In 1968 Warhol created Flash, a portfolio of eleven screenprints reflecting on the unfolding media spectacle surrounding President John F. Kennedy's assassination by Lee Harvey Oswald in 1963. The collective obsession with the Kennedy assassination, a potent combination of celebrity and tragedy, fascinated Warhol.

`When President Kennedy was shot that fall, I heard the news over the radio while I was alone painting in my studio. I don't think I missed a stroke. I wanted to know what was going on out there, but that was the extent of my reaction. I'd been thrilled about having Kennedy as president; he was handsome, young, smart - but it didn't bother me that much that he was dead. What bothered me was the way television and radio were programming everybody to feel so sad.

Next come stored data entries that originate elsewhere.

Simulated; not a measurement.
{"formula": "AgGaTeS", "space_group": "I2_12_12_1", "property": "dielectric response", "method": {"name": "r²SCAN perturbation theory for the field, and r²SCAN+rVV10 finite displacements for the vibrations, at 0 K", "program": "dft", "known_error": "In our tests against measurements, in r²SCAN, electronic permittivities over 5, in transition metals' compounds, were typically 16% too high (12 crystals)."}, "notes": ["In our tests on crystals that have gaps under 1.5 eV and no Pb or Bi, the electronic permittivity was up to 40% off.", "The indices and the reflectance, at normal incidence, hold well below the gap and above the vibrations, and the polarisability is by Clausius and Mossotti's relation. A single permittivity is a mean over directions, and the single index and the reflectance follow from the mean electronic permittivity. The principal indices are listed lowest first, and the birefringence is their spread.", "Tensors have x along a and y in the plane of a and b, and a Born tensor is that of the atom at its site's listed position, with a row for each direction of the field.", "The listed frequencies are harmonic, at Γ and transverse, with each degenerate set given once, and a negative one is imaginary. Stability away from Γ wasn't calculated.", "The values leave out spin–orbit coupling.", "The remaining notes are on the crystal's structure and ground state.", "r²SCAN+rVV10 puts Cu's and Ag's filled d levels too high, so such a compound's gap is typically 0.6 to 1.1 eV too narrow, and can close."], "caution": "Some of these results are doubtful; see the notes after them.", "values": {"static_permittivity": null, "electronic_permittivity": 7.97, "ionic_permittivity": null, "refractive_index": 2.82, "principal_refractive_indices": [2.794, 2.816, 2.858], "birefringence": 0.064, "reflectance_below_the_gap": 0.227, "electronic_polarisability_Å3_per_formula_unit": 16.8, "static_permittivity_tensor": null, "electronic_permittivity_tensor": [[7.8, 0, 0], [0, 8.17, 0], [0, 0, 7.93]], "born_charges_e": [{"site": "Ag", "mean": 1.13, "tensor": [[1.16, 0.16, 0], [0, 1.21, 0], [0, 0, 1.03]]}, {"site": "Ga", "mean": 2.71, "tensor": [[2.62, 0.28, 0], [-0.29, 2.68, 0], [0, 0, 2.82]]}, {"site": "Te", "mean": -1.52, "tensor": [[-1.18, 0, 0], [0, -1.73, -0.58], [0, -0.45, -1.67]]}, {"site": "S", "mean": -2.32, "tensor": [[-2.61, 0, -0.83], [0, -2.16, 0], [-0.83, 0, -2.18]]}], "infrared_active_frequencies_cm-1": [-17, 36, 54, 75, 81, 113, 132, 134, 148, 187, 199, 207, 219, 225, 304, 325, 330], "permittivity_that_each_adds": null, "other_optical_frequencies_cm-1": [55, 132, 198, 296], "highest_polar_longitudinal_frequency_cm-1": 350}, "structure": {"cell": {"a": 5.803, "b": 6.272, "c": 11.094}, "sites": [["Ag", "4c", 0, 0.25, 0.0898], ["Ga", "4c", 0, 0.25, 0.6168], ["Te", "4a", 0.2521, 0, 0.25], ["S", "4b", 0.25, 0.5513, 0]], "relaxed_in": "r²SCAN+rVV10", "starting_structure": "a calculated one from the Open Quantum Materials Database"}, "ground_state": {"method": "r²SCAN+rVV10", "program": "dft", "energy_above_hull_meV_per_atom": 34, "magnetic_order": "none"}, "notes_on_the_results": {"notes": ["The least direct gap is only 1.12 eV in r²SCAN+rVV10, whose gaps are usually too narrow, so the electronic permittivity and the figures that grow with it may be too large. In our tests r²SCAN's ε∞ was 7% above measurement in GaAs, but 29% in Cu₂O, whose band edge has d states.", "The static permittivity is too unsure to count as a result. A polar vibration, at 17i cm⁻¹, is too near zero to tell whether the crystal would distort, since for such a vibration a real frequency under 20 cm⁻¹ can't be told from an imaginary one. From the electrons and the real vibrations alone, the static permittivity would be 10.8 along a, 10.5 along b and 10.8 along c, with a mean of 10.7.", "The lowest optical vibration's kinetic energy is 72% Ag and 16% Te, and the highest one's 88% S and 12% Ga."]}, "run_times": {"this_property": ["r²SCAN+rVV10 finite-difference Γ-point phonons with their ground state, 2 runs (8 atoms): 68 s (128 k-points) and 2.9 min (432 k-points) on 16 vCPUs (AMD EPYC).", "r²SCAN DFPT permittivity and Born charges with their ground state (8 atoms, 128 k-points, 432-point k-mesh for the density and further k-points of its own for the field's response): 66 s on 16 vCPUs (AMD EPYC).", "Together these used 83 vCPU-minutes."]}}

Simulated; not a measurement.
{"formula": "Ba3B6O11F2", "space_group": "P2_1", "property": "vacancy", "of": {"defect": "Ba vacancy", "site": ["Ba", "2a", 0.4363, 0.1537, 0.9649], "charge": 0}, "method": {"name": "r²SCAN supercell, relaxed in a fixed cell", "program": "dft", "known_error": "In 25 pure metals the vacancy's energy was 0.3 eV from the measured one on average and up to 1.1 eV off, and five vacancies other than O's in compounds with a gap were 0.2 to 1.1 eV too low; no alloy or metallic compound was checked, and of magnetic compounds only two oxides, whose O vacancies were 0.3 and 0.9 eV too high."}, "notes": ["It is in a supercell of 88 atoms that repeats every 10.6 Å.", "In the compound the chemical potential of Ba is at most its element's, and wherever it is lower, the vacancy costs less by as much.", "Only the neutral defect was calculated, though in a crystal with a gap a charged one may cost less.", "An element's sites are numbered in the order in which the structure lists them.", "The remaining notes are on the crystal's structure and ground state.", "The gap in r²SCAN is typically 20 to 30% too narrow, by our tests."], "values": {"formation_energy_with_its_atom_put_in_its_element_eV": 10.92, "element_as": "bcc Ba (space group Im-3m)", "change_of_net_moment_muB": 0.0}, "structure": {"cell": {"a": 6.571, "b": 8.521, "c": 9.696, "beta": 101.27}, "sites": [["Ba", "2a", 0.0054, 0, 0.2398], ["Ba", "2a", 0.4363, 0.1537, 0.9649], ["Ba", "2a", 0.4383, 0.6465, 0.4578], ["B", "2a", 0.0052, 0.3202, 0.4524], ["B", "2a", 0.0791, 0.6274, 0.1358], ["B", "2a", 0.0821, 0.8528, 0.9338], ["B", "2a", 0.0916, 0.0959, 0.6349], ["B", "2a", 0.289, 0.3818, 0.2026], ["B", "2a", 0.3091, 0.8596, 0.7335], ["O", "2a", 0.0067, 0.6761, 0.2648], ["O", "2a", 0.0538, 0.4765, 0.4483], ["O", "2a", 0.0578, 0.022, 0.9584], ["O", "2a", 0.1164, 0.2917, 0.1582], ["O", "2a", 0.1214, 0.773, 0.0692], ["O", "2a", 0.1415, 0.2207, 0.535], ["O", "2a", 0.1765, 0.7612, 0.6237], ["O", "2a", 0.2618, 0.8214, 0.8687], ["O", "2a", 0.2841, 0.5414, 0.1864], ["O", "2a", 0.2876, 0.0241, 0.6958], ["O", "2a", 0.4704, 0.307, 0.2637], ["F", "2a", 0.3583, 0.4359, 0.8874], ["F", "2a", 0.3675, 0.933, 0.3863]], "relaxed_in": "r²SCAN", "starting_structure": "a measured one from the Crystallography Open Database"}, "ground_state": {"method": "r²SCAN", "program": "dft", "energy_above_hull_meV_per_atom": 0, "magnetic_order": "none"}, "notes_on_the_results": {"notes": ["Of the sites that DFT relaxed, the cheapest is Ba2. With no atom moved, it would take 11.83 eV in a run without spin, and perhaps far less with spin. In the unrelaxed cell, electrons or holes crowd the bands, for which our own rough estimate has taken 0.31 eV off. Without such corrections, relaxing gains 1.21 eV.", "Relaxing moves the nearest atoms: 2 F by 0.30 to 0.78 Å outwards; 4 O by between 0.30 Å inwards and 0.04 Å outwards. The distances that shorten by 0.4 Å or more, to under 3.6 Å, are 1 O–O from 2.35 to 1.51 Å, 1 Ba–F from 4.56 to 3.42 Å, 1 B–O from 3.48 to 2.66 Å, 1 B–F from 3.52 to 2.69 Å, 2 O–O from 3.88 to 3.07 Å, 1 B–F from 3.72 to 3.28 Å and 5 more, which may include new bonds.", "The crystal's gap in r²SCAN is 5.94 eV, and the vacancy leaves 2.0 empty states in it, about 3.9 eV above the valence band.", "A learned potential (PET-OMat) gave DFT its first guesses. It also pushed the atoms around this vacancy to look for other minima, and the lowest that it reached in that way led DFT to the same energy as another starting structure. 12 further starting structures for DFT had a new bond between two of the vacancy's anions. One of those gave the lowest form. Also relaxed: Ba3 from its first guess, at the same energy (its largest move is F's 0.49 Å); Ba2 from its first guess, 0.06 eV higher (its largest move is F's 0.86 Å); Ba1 from its first guess, 0.08 eV higher (its largest move is F's 0.95 Å); Ba1 from a starting structure with bonded anions, 0.16 eV higher; Ba1 from a starting structure with bonded anions, 0.52 eV higher; Ba3 from a starting structure with bonded anions, 0.57 eV higher; Ba2 from a starting structure with bonded anions, 0.79 eV higher; Ba2 from a starting structure with bonded anions, 1.35 eV higher; Ba2 from a starting structure with bonded anions, 2.14 eV higher; Ba3 from a starting structure with bonded anions, 2.95 eV higher."]}, "run_times": {"this_property": ["The learned potential PET-OMat, relaxations of a supercell with a vacancy (87 atoms, 3 defect positions): 4.8 min on 16 vCPUs (AMD EPYC).", "r²SCAN relaxation in a fixed cell, 31 runs (9 k-points): from 38 s (88 atoms, 7 steps) to 5.1 min (87 atoms, spin-polarised, 12 steps) on 16 vCPUs, summing to 64 min.", "r²SCAN single point, 70 runs: from 22 s (44 atoms, 32 k-points) to 3.3 min (87 atoms, 9 k-points, spin-polarised) on 16 vCPUs, summing to 89 min.", "r²SCAN single point (44 atoms, 18 k-points): 51 s on 4 vCPUs (Intel Xeon).", "Together these used 42 vCPU-hours.", "Its runs, timed or not, include those on the perfect crystal, but not any shared ones behind its element's energy."]}}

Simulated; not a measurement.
{"formula": "MnGa2F6", "space_group": "C2/c", "property": "surface energy and band edges", "of": {"face": "(1 1 0)", "terminations": ["F, with Ga at 0.37 Å and F at 0.81 Å beneath it as cut", "MnF, with 2 F at 0.29 Å beneath it as cut"]}, "method": {"name": "r²SCAN+U (U = 1.7 eV on Mn) on a slab, with HSE06 for the band edges that are marked so", "program": "dft", "known_error": "Magnets with a gap are untested, and on ten faces of other crystals ionisation energies were on average 0.8 eV too low in r²SCAN and 0.4 eV off in HSE06, and up to 1.7 and 1.1 too low. No slab in those tests had a U."}, "notes": ["The slab was started in the crystal's magnetic order, and no other was tried at the face.", "The band edges are the crystal's own, and leave out the face's states in the gap, which either side may hold.", "The moments are sizes, for each element's outermost atoms, however deep those lie. Each is within a sphere whose radius is about 0.4 of its atom's shortest bond, so a change in that bond at the face changes the value by that alone.", "The cut breaks 4.6 Mn–F (2.10 to 2.12 Å) and 2.3 Ga–F (1.83 Å) bonds per nm², for the two new faces together.", "The slab's two sides differ, so its energy and stress are their means, and any pair of numbers is in the order of the terminations.", "With a U, the d or f electrons at a face may have several states, and no other was sought.", "The slab is bare and stoichiometric. A learned potential (PET-OMat) chose its cut and starting positions, from which r²SCAN+U relaxed it, with its middle held. A reconstruction may have been missed.", "The remaining notes are on the crystal's structure and ground state.", "In our tests on five chlorides and bromides, the gap in r²SCAN with a U was up to 1.5 eV too narrow. We have tested no fluoride, whose gap may be several eV too narrow.", "r²SCAN+U can choose the wrong magnetic order, or give one to a crystal that really has none."], "structure": {"cell": {"a": 10.929, "b": 7.982, "c": 6.862, "beta": 116.13}, "sites": [["Mn", "4e", 0, 0.2355, 0.25], ["Ga", "8f", 0.2125, 0.1708, 0.8358], ["F", "8f", 0.0713, 0.2527, 0.5903], ["F", "8f", 0.1428, 0.0415, 0.3032], ["F", "8f", 0.1608, 0.3851, 0.2614]], "relaxed_in": "r²SCAN+U (U = 1.7 eV on Mn)", "starting_structure": "a calculated one from the Alexandria database", "slab": {"atoms": 108, "thickness_A": 18.6, "surface_cell": {"a": 6.86, "b": 12.81, "gamma": 99.2}}}, "values": {"mean_surface_energy_J_per_m2": 0.51, "ionisation_energy_eV": [8.0, 6.33], "electron_affinity_eV": [3.69, 2.02], "ionisation_energy_hse06_eV": [8.73, 7.04], "electron_affinity_hse06_eV": [3.35, 1.66], "filled_surface_states_above_valence_top_eV": 0.42, "empty_surface_states_below_conduction_bottom_eV": 0.17, "mean_tensile_surface_stress_averaged_over_directions_N_per_m": 0.4, "outer_atoms_move_out_from_slab_middle_A": [{"F": -0.17}, {"F": 0.22, "Mn": -0.2}], "moment_within_spheres_of_topmost_atoms_μB": [{"Mn": 4.23}, {"Mn": 4.1}], "their_moment_within_spheres_in_the_crystal_μB": [{"Mn": 4.26}, {"Mn": 4.26}]}, "ground_state": {"method": "r²SCAN+U", "program": "dft", "energy_above_hull_meV_per_atom": 30, "magnetic_order": "antiferromagnetic"}, "notes_on_the_results": {"notes": ["Relaxing forms new Ga–F bonds of 2.02 Å in place of severed ones."]}, "run_times": {"this_property": ["The learned potential PET-OMat, first guess at the structure, which DFT may not use (36 atoms): 10 s on 4 vCPUs (AMD EPYC).", "The learned potential PET-OMat, screening and relaxations of candidate slabs, 5 runs: from 8 s (at most 96 atoms) to 11 min (at most 200 atoms, 10 faces) on 16 vCPUs, summing to 20 min.", "r²SCAN+U relaxation in a fixed cell (72 atoms, 6 k-points, spin-polarised, cell with vacuum, 9 steps): 2.7 min on 16 vCPUs (Intel Xeon).", "r²SCAN+U single point, 3 runs (spin-polarised): from 19 s (36 atoms, 24 k-points) to 45 s (72 atoms, 6 k-points, cell with vacuum) on 16 vCPUs (AMD EPYC), summing to 86 s.", "r²SCAN+U single point (36 atoms, 20 k-points, spin-polarised): 40 s on 4 vCPUs (Intel Xeon 6975P-C).", "r²SCAN+U relaxation in a fixed cell, 7 runs (spin-polarised, cell with vacuum): from 1.7 min (108 atoms, 4 k-points, 6 steps) to 13 min (144 atoms, 4 k-points, 12 steps) on 16 vCPUs, summing to 39 min.", "r²SCAN+U relaxation in a fixed cell, 2 runs (spin-polarised, cell with vacuum): 6 s (72 atoms, 6 k-points, 6 steps) and 9 s (108 atoms, 4 k-points, 9 steps) on one H100 GPU.", "r²SCAN+U single point, 13 runs (spin-polarised, cell with vacuum): from 17 s (72 atoms, 4 k-points) to 4.0 min (108 atoms, 6 k-points) on 16 vCPUs, summing to 20 min.", "r²SCAN+U single point (72 atoms, 6 k-points, spin-polarised, cell with vacuum): 92 s on 4 vCPUs (AMD EPYC 9R45).", "r²SCAN+U single point with band energies, 7 runs (spin-polarised): from 9 s (36 atoms, 12 k-points, bands at 1 k-point) to 9.5 min (144 atoms, 4 k-points, bands at 14 k-points, cell with vacuum) on 16 vCPUs (Intel Xeon), summing to 35 min.", "HSE06 single point with band energies (36 atoms, 12 k-points, bands at 2 k-points, spin-polarised): 1.7 min on 16 vCPUs (Intel Xeon).", "HSE06 single point, 4 runs (spin-polarised, cell with vacuum): from 3.4 min (72 atoms, 2 k-points) to 13 min (108 atoms, 4 k-points) on 16 vCPUs (Intel Xeon), summing to 27 min.", "Together these used 39 vCPU-hours and 15 s of an H100.", "These runs were for 5 cuts of its faces together."]}}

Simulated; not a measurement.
{"formula": "Zr4SnC2Bi", "space_group": "P-6m2", "property": "orbital make-up of the electronic states", "method": {"name": "r²SCAN, with Löwdin's projections of the states", "program": "our DFT code", "known_error": "In our tests on 61 crystals, our DFT code and VASP agreed within 0.05 eV on a centre and 1 point on a share nine times in ten, but another choice of orbitals often changes a share by 10 to 60% of itself, and typically moves a centre by 0.1 eV, or by 0.3 for an early metal's d and 0.7 for a metal's p."}, "notes": ["Our DFT code projects the states on free atoms' orbitals, made orthogonal by Löwdin's method, and our own script averages over energy, so counts and shares are approximate.", "A shell's centre is the mean energy of the middle 80% of its filled states, over all its element's atoms, and its marks are the means around their 10% and 90% points. Its count includes its share of the bonds, so a formally empty shell has one too.", "Energies are from the Fermi level, and states are counted down to −17 eV. A shell may have gaps between its marks, so its centre is a mean and needn't be a level. Weight in a distant band can pull a mark far out, and the centre too.", "Densities of states are of both spins, and are converged to about 5%, except beside narrow peaks and in dips. Those at the Fermi level are averaged over about 0.1 eV, so beside a steep edge they take in its tail.", "The rest of the states lies in shells that aren't named, such as most elements' outer s, or in no orbital, as between the atoms. Most metals' empty p shells aren't projected on, so their neighbours' counts and shares take in part of that weight.", "These states are calculated without spin–orbit coupling, which would split Bi 6p and Sn 5p."], "structure": {"cell": {"a": 3.422, "c": 14.567}, "sites": [["Zr", "2g", 0, 0, 0.3328], ["Zr", "2h", "1/3", "2/3", 0.1652], ["Sn", "1a", 0, 0, 0], ["C", "2i", "2/3", "1/3", 0.2496], ["Bi", "1d", "1/3", "2/3", 0.5]], "relaxed_in": "r²SCAN", "starting_structure": "a calculated one from the Open Quantum Materials Database"}, "values": {"filled_shells": {"Zr 4d": {"electrons_per_atom": 3.0, "centre_eV": -2.85, "lower_mark_eV": null, "upper_mark_eV": -0.6}, "Sn 5s": {"electrons_per_atom": 1.5, "centre_eV": -7.58, "lower_mark_eV": -9.6, "upper_mark_eV": -3.9}, "Sn 5p": {"electrons_per_atom": 2.8, "centre_eV": -2.85, "lower_mark_eV": null, "upper_mark_eV": -1.2}, "C 2p": {"electrons_per_atom": 3.3, "centre_eV": -3.53, "lower_mark_eV": -4.8, "upper_mark_eV": -2.7}, "Bi 6s": {"electrons_per_atom": 1.7, "centre_eV": -11.73, "lower_mark_eV": -13.3, "upper_mark_eV": -7.7}, "Bi 6p": {"electrons_per_atom": 3.4, "centre_eV": -3.61, "lower_mark_eV": null, "upper_mark_eV": -1.1}}, "states_at_the_fermi_level_per_eV_per_atom": 0.44, "mean_states_per_eV_per_atom_in_ranges_from_the_fermi_level": {"−1.5 to 0 eV": 0.33, "−0.3 to 0 eV": 0.4, "0 to 0.3 eV": 0.48, "0 to 1.5 eV": 0.53}, "shares_at_the_fermi_level_percent": {"Zr 4d": 69, "Bi 6p": 12, "Sn 5p": 9, "C 2p": 4, "Sn 5s": 1, "Bi 6s": 1, "the rest": 5}, "states_at_the_fermi_level_per_eV_per_atom_of_its_element": {"Zr 4d": 0.61, "Sn 5s": 0.034, "Sn 5p": 0.31, "C 2p": 0.069, "Bi 6s": 0.031, "Bi 6p": 0.42}}, "ground_state": {"method": "r²SCAN", "program": "our DFT code", "energy_above_hull_meV_per_atom": 22, "magnetic_order": "none"}, "notes_on_the_results": {"notes": ["Part of Zr 4d lies far down, among the s bands, which pull its lower mark down to −7.7 eV, so that isn't given as a value.", "Part of Sn 5p lies far down, among the s bands, which pull its lower mark down to −6.5 eV, so that isn't given as a value.", "Part of Bi 6p lies far down, among the s bands, which pull its lower mark down to −6.3 eV, so that isn't given as a value.", "Within 1.5 eV of the Fermi level the density of states, per eV and atom and averaged over about 0.1 eV, is highest (0.74) at the upper end of that range. Within 1.5 eV of the Fermi level it is lowest (0.26) at −1.10 eV."]}, "run_times": {"this_property": ["Our DFT code, r²SCAN single point with density of states (8 atoms, 432 k-points, 2,420-point k-mesh for the density of states): 63 s on 4 vCPUs (AMD EPYC)."]}}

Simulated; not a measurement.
{"formula": "KDyS2", "space_group": "R-3m", "property": "infrared spectrum", "method": {"name": "r²SCAN+rVV10, from the harmonic vibrations at Γ and the Born charges, with the response to a field in r²SCAN", "program": "our DFT code", "known_error": "In our tests of r²SCAN on 200 measured infrared and Raman lines of 41 crystals, half of the frequencies were within 1.6% and nine in ten within 7%, soft ones worst, but no intensity was compared with a measurement; none of those tests used our PAW files with 4f in the core."}, "notes": ["By symmetry, the optical modes are A1g + Eg, seen in Raman spectra alone; and 2A2u + 2Eu, seen in infrared spectra alone.", "Only a few kinds of bond are examined in naming a mode's motion, so it may also stretch others.", "The lines are at their harmonic, transverse frequencies. Stability away from Γ wasn't calculated. Intensities are areas, averaged over directions and for a mole of the formula as it's written. A relative one has the largest as 100, and is null where symmetry forbids the line. Brackets give the direction of the field that is absorbed. Only the main shares of the kinetic energy are given.", "The remaining notes are on the crystal's structure and ground state.", "Dy is calculated as trivalent, with its 4f electrons held in the core, so their moment and levels are left out. Its PAW file is pslibrary's, regenerated with an added f projector that was set by agreement with VASP.", "The gap in r²SCAN+rVV10 is usually too narrow, but the 4f levels that are left out, above all Pr's and Tb's, can really lie inside a wide gap, and make the real one narrower still."], "caution": "The crystal's structure or ground state is in some doubt; see the notes after the results.", "structure": {"cell": {"a": 4.016, "c": 21.791}, "sites": [["K", "3a", 0, 0, 0], ["Dy", "3b", 0, 0, 0.5], ["S", "6c", 0, 0, 0.2347]], "relaxed_in": "r²SCAN+rVV10", "starting_structure": "a measured one from the Crystallography Open Database"}, "values": {"infrared_active_lines": 4, "strongest_line_cm-1": 185, "its_intensity_km_per_mol": 1098, "total_intensity_km_per_mol": 1398, "highest_polar_longitudinal_frequency_cm-1": 304, "lines": [{"frequency_cm-1": 105, "symmetry": "Eu (⊥ c)", "relative_intensity": 1, "raman_active": false, "kinetic_energy": "K 76%, Dy 23%"}, {"frequency_cm-1": 171, "symmetry": "A2u (∥ c)", "relative_intensity": 8, "raman_active": false, "kinetic_energy": "K 85%"}, {"frequency_cm-1": 185, "symmetry": "Eu (⊥ c)", "relative_intensity": 100, "raman_active": false, "kinetic_energy": "S 75%, Dy 16%", "motion": "stretches Dy–S"}, {"frequency_cm-1": 220, "symmetry": "Eg", "relative_intensity": null, "raman_active": true, "kinetic_energy": "S 100%", "motion": "stretches Dy–S"}, {"frequency_cm-1": 244, "symmetry": "A2u (∥ c)", "relative_intensity": 19, "raman_active": false, "kinetic_energy": "S 72%, Dy 28%", "motion": "stretches Dy–S"}, {"frequency_cm-1": 280, "symmetry": "A1g", "relative_intensity": null, "raman_active": true, "kinetic_energy": "S 100%"}]}, "ground_state": {"method": "r²SCAN+rVV10", "program": "our DFT code", "energy_above_hull_meV_per_atom": 0, "magnetic_order_without_4f_moments": "none"}, "notes_on_the_results": {"notes": ["The Born charges, as means over directions and each element's atoms, are 1.23 for K, 3.48 for Dy and −2.35 for S. A line's dipole needn't follow from the mean Born charges, since their principal values run from 1.00 to 1.67 for K, from 1.92 to 4.26 for Dy and from −2.63 to −1.80 for S.", "The remaining notes are on the crystal's structure and ground state.", "Learned potentials relaxed some other structures of this formula and put them higher, and DFT didn't calculate them, so one may still be lower."]}, "run_times": {"this_property": ["Our DFT code, r²SCAN+rVV10 finite-difference Γ-point phonons with their ground state (4 atoms, 108 k-points): 3.5 min on 4 vCPUs (AMD EPYC).", "Our DFT code, r²SCAN DFPT permittivity and Born charges with their ground state (4 atoms, 108 k-points, 256-point k-mesh for the field's response in a reduced basis, 400-point k-mesh for the sum of the electric susceptibility): 89 s on 4 vCPUs (AMD EPYC).", "Together these used 20 vCPU-minutes."]}}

It seemed like no matter how hard you tried, you couldn't get away from the thing.’ (Andy Warhol, POPism: The Warhol Sixties, London 2007, p. 77).

Source images for FLASH included campaign posters, an advertisement for the rifle used by Lee Harvey Oswald, press photographs of Oswald escorted by Texas Rangers after his arrest, and the now iconic image of Jackie Kennedy smiling from the Lincoln Continental stretch limousine moments before her husband’s death. Warhol’s approach to this material is, however, far from literal. Avoiding narrative sequence or an hierarchy of events, images are taken out of context, re-arranged and overprinted, with the effect that the sources are obscured rather than documented. Shifting layers of truth and fiction are suggested by the motif of a film clapper which Warhol transposes onto photographs of both Kennedy and Oswald. Does this describe the choreography of news reportage by the tabloid press for maximum effect, or does it allude to the darker conspiracy theories around JKF’s assassination? Warhol’s use of colour heightens the dramatic pitch of the series. However, while the blues for Jackie and the red and black for JFK are evocative of mourning, violence and death, the shocking pink used for Oswald, and the innocuous green of the murder weapon seem arbitrary, disrupting any preconceived notions of colour and meaning. Disorientating and elusive, Warhol’s FLASH presciently evokes the fragmented reality of our information-saturated world, in which facts, imagination and lies become indistinguishable.